__Directions__: Only an exact copy of the lines beginning at the one that contains "Å³ per atom \\" and ending at the last line of the records below counts as the answer.

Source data

┄┄┄┄┄┄

crystal & space group & system & measured & method & remark & result \\
\hline
rhombohedral BaTiH$_{4}$ & No. 166 & - & - & PBEsol & - & atomic volume 11.2 Å³ per atom \\
orthorhombic WIr$_{5}$Pd$_{2}$ & No. 69 & - & - & r²SCAN-L & - & density of states within about 0.2 eV of the Fermi energy 0.863 states/eV per atom \\
trigonal HgZn$_{2}$S$_{2}$Te & No. 156 & - & - & r²SCAN-L & - & calculated E$_{g}$ 0.00 eV \\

┄┄┄┄┄┄

__Written answer__:
rhombohedral BaTiH$_{4}$ & No. 166 & - & - & PBEsol & - & atomic volume 11.2 Å³ per atom \\
orthorhombic WIr$_{5}$Pd$_{2}$ & No. 69 & - & - & r²SCAN-L & - & density of states within about 0.2 eV of the Fermi energy 0.863 states/eV per atom \\
trigonal HgZn$_{2}$S$_{2}$Te & No. 156 & - & - & r²SCAN-L & - & calculated E$_{g}$ 0.00 eV \\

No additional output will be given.